Egypt's presidential vote to be held by November

Egypt's presidential vote to be held by November

Egypt'a Supreme Council for the Aramed Forces (SCAF), that has ruled Egypt since Mubarak's ouster on February 11 in a popular uprising, issued a decree establishing an interim constitution to guide the country until a permanent constitution is drafted and said a presidential election will be held in October or November.

The polls will be organised "within a month or two" of a parliamentary poll already timetabled for September, spokesman General Mamdouh Shahin said. The presidential elections will be a held a month or two after September's parliamentary contests, the Council told a news conference.

A new 62-article interim constitution will replace the one suspended after the fall of Mubarak. The interim constitution includes amendments that were endorsed by millions of Egyptians in a March 19 referendum, Shahin said.

The amendments are aimed at ensuring the upcoming elections are competitive. The election will be held according to new rules that open up competition for the position and limit presidents to two, four-year terms. The other articles specify the main basis of the governmental system and society. The first four articles discuss the state and its system, mentioning that the Arab Republic of Egypt is a democratic country and is part of the Arab nation, Islam is the state's religion and Arabic is its official language and the principles of the Islamic Sharia are the basic sources of legislation.

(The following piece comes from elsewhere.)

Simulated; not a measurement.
{"formula": "GdMn4Al8", "space_group": "I4/mmm", "property": "surface energy and work function", "of": {"face": "(1 0 0)", "terminations": ["GdAl4, with Al at 1.39 Å beneath it as cut", "Al, with Al at 0.61 Å and 4 Mn at 0.82 Å beneath it as cut"]}, "method": {"name": "r²SCAN on a slab", "program": "dft", "known_error": "In our r²SCAN tests on four faces of Fe and Ni, work functions were 0.25 to 1.0 eV too low, and Fe's mean surface energy matched measurement; other magnets' are untested."}, "notes": ["The slab was started in the crystal's magnetic order, and no other was tried at the face.", "The surface stress is rough: in our test on one face of a metal, it went from 0.8 to 1.9 N/m with the mesh and the thickness.", "The moments are sizes, for each element's outermost atoms, however deep those lie. Each is within a sphere whose radius is about 0.4 of its atom's shortest bond, so a change in that bond at the face changes the value by that alone.", "The cut breaks 23.8 Al–Al (2.78 to 3.27 Å), 17.3 Mn–Al (2.58 to 2.70 Å), 8.7 Gd–Mn (3.39 Å) and 6.5 Gd–Al (3.03 to 3.29 Å) bonds per nm², for the two new faces together.", "The slab's two sides differ, so its energy and stress are their means, and any pair of numbers is in the order of the terminations.", "The slab is bare and stoichiometric. A learned potential (PET-OMat, with Tb for Gd) chose its cut and starting positions, from which r²SCAN relaxed it, with its middle held. A reconstruction may have been missed, and no other thickness was tried.", "The remaining notes are on the crystal's structure and ground state.", "r²SCAN can give a metal moments that are too large, or that the real one lacks, and can choose the wrong order."], "caution": "The crystal's structure or ground state is in some doubt; see the notes after the results.", "structure": {"cell": {"a": 8.843, "c": 5.224}, "sites": [["Gd", "2a", 0, 0, 0], ["Mn", "8f", 0.25, 0.25, 0.25], ["Al", "8i", 0.3428, 0, 0], ["Al", "8j", 0.2745, 0.5, 0]], "relaxed_in": "r²SCAN", "starting_structure": "a calculated one from the Open Quantum Materials Database", "slab": {"atoms": 39, "thickness_A": 13.3, "surface_cell": {"a": 5.22, "b": 8.84, "gamma": 90.0}}}, "values": {"mean_surface_energy_J_per_m2": 1.46, "work_function_eV": [4.19, 4.37], "mean_tensile_surface_stress_averaged_over_directions_N_per_m": 0.6, "outer_atoms_move_out_from_slab_middle_A": [{"Gd": -0.03, "Al": 0.0}, {"Al": 0.0}], "moment_within_spheres_of_topmost_atoms_μB": [{"Gd": 7.21, "Mn": 2.95}, {"Gd": 7.26, "Mn": 3.54}], "their_moment_within_spheres_in_the_crystal_μB": [{"Gd": 7.23, "Mn": 2.92}, {"Gd": 7.23, "Mn": 2.92}]}, "ground_state": {"method": "r²SCAN", "program": "dft", "energy_above_hull_meV_per_atom": 0, "magnetic_order": "ferrimagnetic", "kind_of_order_is_decided_in_this_method": false}, "notes_on_the_results": {"notes": ["The remaining notes are on the crystal's structure and ground state.", "The magnetic order is undecided, since the lowest states are too close to rank with confidence."]}, "run_times": {"this_property": ["The learned potential PET-OMat, first guess at the structure, which DFT may not use (13 atoms): 10 s on 4 vCPUs (AMD EPYC).", "The learned potential PET-OMat, screening and relaxations of candidate slabs, 3 runs (at most 96 atoms): from 53 s (1 face) to 3.8 min (12 faces) on 16 vCPUs (AMD EPYC), summing to 5.8 min.", "r²SCAN relaxation in a fixed cell, 6 runs (spin-polarised, cell with vacuum): from 57 s (26 atoms, 49 k-points, 4 steps) to 6.6 min (78 atoms, 18 k-points, 5 steps) on 16 vCPUs, summing to 14 min.", "r²SCAN single point, 11 runs (spin-polarised): from 35 s (13 atoms, 11×11×11 k-mesh) to 6.4 min (78 atoms, 32 k-points, cell with vacuum) on 16 vCPUs, summing to 22 min.", "Together these used 11 vCPU-hours.", "These runs were for 6 cuts of its faces together."]}}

The declaration, just like the 1971 constitution, rules that 50 per cent of the members of the legislative councils should be workers and farmers. The authorities of the Shura Council (the upper house of parliament, were reduced.

The People's Assembly will acquire the authority of legislation and auditing of the budget from SCAF as soon as it is elected. By giving a timetable for parliament and presidential elections, the army backed up its earlier commitment to swiftly transfer power to a civilian democratic authority.

Many presidential hopefuls have already announced their plans to contest elections, including Nobel Prize laureate Mohamed ElBaradei and Arab League chief Amr Moussa.